WHAT TO WORK ON
Repeat the lines of the data exactly, from the first one through the one that contains "convention -0.517 GPa".
*** Opening DATA EXCERPTS ***
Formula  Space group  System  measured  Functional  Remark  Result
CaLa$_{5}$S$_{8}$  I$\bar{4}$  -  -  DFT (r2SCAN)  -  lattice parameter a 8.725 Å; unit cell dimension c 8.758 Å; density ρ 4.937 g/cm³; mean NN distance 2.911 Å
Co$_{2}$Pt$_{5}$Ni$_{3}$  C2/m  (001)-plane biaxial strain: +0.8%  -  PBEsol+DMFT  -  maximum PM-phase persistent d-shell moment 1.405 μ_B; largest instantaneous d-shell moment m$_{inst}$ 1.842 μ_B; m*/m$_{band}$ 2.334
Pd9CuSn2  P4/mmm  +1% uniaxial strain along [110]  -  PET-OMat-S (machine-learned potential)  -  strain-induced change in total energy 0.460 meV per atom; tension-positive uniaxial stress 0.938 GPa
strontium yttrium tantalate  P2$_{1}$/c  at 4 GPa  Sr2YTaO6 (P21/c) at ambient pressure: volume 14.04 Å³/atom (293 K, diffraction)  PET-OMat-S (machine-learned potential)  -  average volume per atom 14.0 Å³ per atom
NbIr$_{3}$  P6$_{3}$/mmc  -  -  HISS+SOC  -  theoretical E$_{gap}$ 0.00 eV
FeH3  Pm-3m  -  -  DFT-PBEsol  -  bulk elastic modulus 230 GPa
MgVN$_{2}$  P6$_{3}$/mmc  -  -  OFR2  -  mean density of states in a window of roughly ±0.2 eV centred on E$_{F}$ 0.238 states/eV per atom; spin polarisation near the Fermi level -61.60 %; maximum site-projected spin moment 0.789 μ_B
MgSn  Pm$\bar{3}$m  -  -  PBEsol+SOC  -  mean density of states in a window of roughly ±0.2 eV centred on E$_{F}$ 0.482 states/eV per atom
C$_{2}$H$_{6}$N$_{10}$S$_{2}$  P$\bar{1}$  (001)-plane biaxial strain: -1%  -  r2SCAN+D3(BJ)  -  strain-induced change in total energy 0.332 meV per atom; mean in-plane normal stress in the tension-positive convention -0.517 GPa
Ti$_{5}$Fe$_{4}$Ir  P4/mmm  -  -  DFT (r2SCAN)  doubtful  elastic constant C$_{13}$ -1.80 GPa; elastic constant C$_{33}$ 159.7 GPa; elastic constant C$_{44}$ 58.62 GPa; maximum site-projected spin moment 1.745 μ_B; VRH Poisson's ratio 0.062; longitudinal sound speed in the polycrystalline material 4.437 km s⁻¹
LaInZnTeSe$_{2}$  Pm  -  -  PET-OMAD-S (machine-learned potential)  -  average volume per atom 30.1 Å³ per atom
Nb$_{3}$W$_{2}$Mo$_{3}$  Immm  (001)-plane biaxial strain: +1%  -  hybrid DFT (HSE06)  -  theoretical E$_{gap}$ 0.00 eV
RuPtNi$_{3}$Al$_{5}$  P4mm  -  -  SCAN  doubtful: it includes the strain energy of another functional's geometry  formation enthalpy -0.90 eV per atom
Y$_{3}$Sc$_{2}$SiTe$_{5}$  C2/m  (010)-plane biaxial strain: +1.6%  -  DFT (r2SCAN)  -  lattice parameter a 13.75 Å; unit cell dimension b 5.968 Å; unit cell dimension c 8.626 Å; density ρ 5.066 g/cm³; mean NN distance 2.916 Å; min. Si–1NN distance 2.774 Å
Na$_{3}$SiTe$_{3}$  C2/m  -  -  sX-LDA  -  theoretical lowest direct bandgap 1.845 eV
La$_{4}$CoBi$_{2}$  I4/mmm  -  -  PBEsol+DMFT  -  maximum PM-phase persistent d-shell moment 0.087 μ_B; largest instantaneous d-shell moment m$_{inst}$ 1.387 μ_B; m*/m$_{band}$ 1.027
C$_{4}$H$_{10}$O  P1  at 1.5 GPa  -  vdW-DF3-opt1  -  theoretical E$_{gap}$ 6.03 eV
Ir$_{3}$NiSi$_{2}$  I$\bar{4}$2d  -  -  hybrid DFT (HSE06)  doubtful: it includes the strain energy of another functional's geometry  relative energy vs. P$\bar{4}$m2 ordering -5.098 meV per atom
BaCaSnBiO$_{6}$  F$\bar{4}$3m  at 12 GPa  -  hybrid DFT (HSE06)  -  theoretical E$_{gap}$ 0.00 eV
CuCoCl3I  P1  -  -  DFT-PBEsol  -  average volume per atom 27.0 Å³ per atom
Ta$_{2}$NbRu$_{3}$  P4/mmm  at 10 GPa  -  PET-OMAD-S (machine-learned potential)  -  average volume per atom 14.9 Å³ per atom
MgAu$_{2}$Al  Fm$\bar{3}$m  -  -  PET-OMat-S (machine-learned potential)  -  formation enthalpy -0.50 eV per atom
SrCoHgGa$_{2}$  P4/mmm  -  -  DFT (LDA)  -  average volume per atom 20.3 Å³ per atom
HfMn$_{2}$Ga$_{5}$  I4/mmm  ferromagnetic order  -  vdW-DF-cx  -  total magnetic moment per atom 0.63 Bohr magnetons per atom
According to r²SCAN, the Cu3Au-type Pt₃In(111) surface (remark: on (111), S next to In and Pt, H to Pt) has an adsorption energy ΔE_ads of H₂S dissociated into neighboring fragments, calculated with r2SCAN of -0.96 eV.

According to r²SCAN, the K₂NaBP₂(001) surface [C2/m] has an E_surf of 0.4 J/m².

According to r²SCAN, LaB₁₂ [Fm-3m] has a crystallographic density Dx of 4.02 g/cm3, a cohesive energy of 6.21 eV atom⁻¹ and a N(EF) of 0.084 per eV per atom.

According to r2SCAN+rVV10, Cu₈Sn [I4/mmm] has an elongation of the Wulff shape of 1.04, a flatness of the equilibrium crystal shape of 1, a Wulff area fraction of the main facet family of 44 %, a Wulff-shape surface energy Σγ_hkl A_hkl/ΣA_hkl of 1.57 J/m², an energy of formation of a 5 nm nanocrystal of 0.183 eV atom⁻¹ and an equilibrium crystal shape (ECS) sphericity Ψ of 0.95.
*** Closing DATA EXCERPTS ***
SOLUTION TO THIS TASK
Formula  Space group  System  measured  Functional  Remark  Result
CaLa$_{5}$S$_{8}$  I$\bar{4}$  -  -  DFT (r2SCAN)  -  lattice parameter a 8.725 Å; unit cell dimension c 8.758 Å; density ρ 4.937 g/cm³; mean NN distance 2.911 Å
Co$_{2}$Pt$_{5}$Ni$_{3}$  C2/m  (001)-plane biaxial strain: +0.8%  -  PBEsol+DMFT  -  maximum PM-phase persistent d-shell moment 1.405 μ_B; largest instantaneous d-shell moment m$_{inst}$ 1.842 μ_B; m*/m$_{band}$ 2.334
Pd9CuSn2  P4/mmm  +1% uniaxial strain along [110]  -  PET-OMat-S (machine-learned potential)  -  strain-induced change in total energy 0.460 meV per atom; tension-positive uniaxial stress 0.938 GPa
strontium yttrium tantalate  P2$_{1}$/c  at 4 GPa  Sr2YTaO6 (P21/c) at ambient pressure: volume 14.04 Å³/atom (293 K, diffraction)  PET-OMat-S (machine-learned potential)  -  average volume per atom 14.0 Å³ per atom
NbIr$_{3}$  P6$_{3}$/mmc  -  -  HISS+SOC  -  theoretical E$_{gap}$ 0.00 eV
FeH3  Pm-3m  -  -  DFT-PBEsol  -  bulk elastic modulus 230 GPa
MgVN$_{2}$  P6$_{3}$/mmc  -  -  OFR2  -  mean density of states in a window of roughly ±0.2 eV centred on E$_{F}$ 0.238 states/eV per atom; spin polarisation near the Fermi level -61.60 %; maximum site-projected spin moment 0.789 μ_B
MgSn  Pm$\bar{3}$m  -  -  PBEsol+SOC  -  mean density of states in a window of roughly ±0.2 eV centred on E$_{F}$ 0.482 states/eV per atom
C$_{2}$H$_{6}$N$_{10}$S$_{2}$  P$\bar{1}$  (001)-plane biaxial strain: -1%  -  r2SCAN+D3(BJ)  -  strain-induced change in total energy 0.332 meV per atom; mean in-plane normal stress in the tension-positive convention -0.517 GPa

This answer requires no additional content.